The Winsor School
A leading school for academically promising girls in grades 5-12
Why I Give: Clare Hawthorne '02
Why I Give: Clare Hawthorne '02

[NOTE: Based on an interview with Clare Hawthorne '02, the following story appeared in Issue 9 of the Promise Update, published in the Fall 2016 Winsor Bulletin.]

Promise asks us to imagine what the future holds for Winsor girls.

Clare Hawthorne '02 sees giving as a way to support the best possible future—for the girls and her school. "I also give to show my gratitude for what Winsor gave me," she adds. "I cannot imagine what my life would be like without the foundation Winsor provided."

"There are experiences in which the person you walk in as is not necessarily the person who walks out," Clare explains. In a word, Winsor was "transformational."

After Winsor, she went on to earn her bachelor's in engineering from Duke, a master's in accounting from USC, and an M.B.A. from Harvard Business School. Yet Clare sees Winsor as setting the groundwork for who she would become.

How did Clare—currently the Americas Team Leader for HR Specialists within Global People Services at Bloomberg LP—go from engineering to accounting to human resources? "I realized that what excited me was figuring out why complicated systems and processes were broken. I love trying to fix them," she says. "First I developed analytical skills as an engineering student and then as an auditor at a Big 4 accounting firm.

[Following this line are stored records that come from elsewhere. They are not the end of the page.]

Computed values

Within r2SCAN, CsC10 (Im-3) (at 300 K) is found to have a heat-carrier mean free path (median) of 21 nm, a median phonon group velocity (heat-carrying modes) of 1.4 km/s and a median relaxation time τ of the heat carriers of 16 ps.
Within r2SCAN with spin–orbit coupling, hole-type charge carriers in Mg6GeO8 (Fm-3m) is found to have a highest power factor normalised by the relaxation time at 300 K of 32 ×10¹⁰ W/(m K² s), a highest power factor normalised by the relaxation time at 600 K of 52 ×10¹⁰ W/(m K² s) and a highest power factor normalised by the relaxation time at 900 K of 60 ×10¹⁰ W/(m K² s).
Hole-type charge carriers in Ca4GeS5 (I4) was studied in HSE06 with spin–orbit coupling, where its thermopower at 300 K for a doping level of 1e+18 cm⁻³ equals 627 μV K⁻¹, its thermopower at 300 K for a doping level of 1e+19 cm⁻³ equals 428 μV K⁻¹, its thermopower at 300 K for a doping level of 1e+20 cm⁻³ equals 233 μV K⁻¹ and its thermopower at 300 K for a doping level of 1e+21 cm⁻³ equals 48 μV K⁻¹.
Within r2SCAN, Cu2CdGeTeS3 (Cm) is found to have a single-crystal elastic constant C46 of -1.0 GPa.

crystal	space group	system	functional	strain energy [meV/atom]	average in-plane stress (tensile positive) [GPa]
CaCuTeF	P4/nmm	-1.5% biaxial strain in the (001) plane	DFT (LDA)	2.620	-1.611
Ga₃AlPAs₃	Pmm2, orthorhombic	+1% biaxial strain in the (001) plane	GFN1-xTB (tight binding)	1.189	0.824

Simulation summary

CsCl-type MgDy by PBEsol => volume per atom 27 A^3/atom [measured: volume = 27.13 Å³/atom (diffraction)]
WMo2N3 in No. 194 by PET-MAD-S 1.6 (machine-learned potential) => ΔE_f -0.4 eV per atom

compound, case, functional, metastable transition level above valence band (-2/-3) [eV]
monoclinic HfO2, defect pair of an In-for-Hf substitution and a Ba-for-Hf substitution (In_{Hf}–Ba_{Hf}), PBE0, 2.46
Computed values

1. gas-phase reaction Al(allyl)3 → Al(allyl)2 + allyl: PBE0-D3(BJ) closest Al···C distance to the leaving ligand in the undissociated reactant 1.989 Å, longest aluminum-carbon distance to the departing ligand in the reactant 3.829 Å, total bond order to the leaving ligand (Wiberg-Mayer analysis) 0.80, relaxed force constant of the bond that breaks 193 N/m, atoms-in-molecules (AIM) charge on the leaving ligand in the reactant -0.73 e, vertical bond dissociation energy, electronic energy only 324 kJ/mol
2. gas-phase reaction AlCpCl2 → AlCl2 + Cp: PBE0-D3(BJ) closest Al···C distance to the leaving ligand in the undissociated reactant 2.206 Å, longest aluminum-carbon distance to the departing ligand in the reactant 2.225 Å, total bond order to the leaving ligand (Wiberg-Mayer analysis) 1.08, atoms-in-molecules (AIM) charge on the leaving ligand in the reactant -0.77 e, vertical bond dissociation energy, electronic energy only 369 kJ/mol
Calculated properties

## strontium magnesium pyrophosphate (space group P21/c, monoclinic), at 300 K
r2SCAN meta-GGA results
phonon frequency at which cumulative κ_lat reaches 50% of the total: 62 cm⁻¹
phonon frequency at which cumulative κ_lat reaches 90% of the total: 189 cm⁻¹

## YAlSi (space group Cmcm)
r2SCAN meta-GGA results
ħω_ph at 50% of cumulative ρ(77 K): 18 meV

## Na2GeTeO6 (space group P-31c, trigonal), at 300 K
r2SCAN meta-GGA results
median vg (heat carriers, lowest-κ direction): 2.1 km/s
median lifetime of phonons carrying heat along the worst-conducting direction: 11 ps

## erbium monosilicide (space group Cmcm, orthorhombic)
r2SCAN meta-GGA results
ρa(300 K): 64 uOhm cm
b-axis resistivity at room temperature: 35 uOhm cm
resistivity ρc at room temperature: 11 uOhm cm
crystal; symmetry; theory; result
SbTa5; Cmmm, No. 65; r²SCAN; "real part of the relative permittivity at 633 nm -1.4; ε″(633 nm) 26"
skippenite (Bi2Se2Te); -; HSE06+SOC; effective mass of electrons 0.09 m0
AlZn3Zr4; P4/mmm, No. 123; r²SCAN; "shear elastic modulus 39.6 GPa; Young's modulus E 106 GPa; Poisson's ratio ν 0.34; volumetric mass density 6.58 g/cm^3; B 109 GPa; A^U 4.5"
Ni2SbSc5; I4/mcm, No. 140; r²SCAN; "magnetization 0.027 T; spin polarization at the Fermi level 19 %"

Then in business school I decided to apply my skills to a field with room for a lot of improvement—human resources."

At Citi, where she worked as vice president and project lead for Citi Women, Clare focused on strategies to support gender diversity, such as designing and implementing leadership development programs. She is in her element when pondering process design and harmonization, which as it turns out, involve a great deal of prowess in engineering, accounting, and business.

Clare remembers entering Class III at Winsor. "I couldn't write a cohesive essay and tried to avoid anything that didn't involve math or science," she says. Now, daily, she uses the skills she learned at Winsor, especially writing. "I learned the value of hard work and of striving for what you want. In every job I've had, people compliment me on how fast I pick things up. That came from Winsor."

A model of generosity, Clare has contributed to Winsor's Annual Giving every year since she graduated and included Winsor in her estate planning. "For better or for worse, at age 18, I didn't realize how much Winsor would mean to me. Frankly, I thought I'd write an annual check and that would be it," she says. Instead, her commitment has continually grown. Clare talks fervently about her connections from Winsor—several of her Winsor friends are coming to her September wedding—and her dedication to the Young Alumnae Committee of Winsor's Alumnae Board.

"Looking back, I realize just how much Winsor set me up for success in my career, my life," Clare says. "There can be no price tag on that."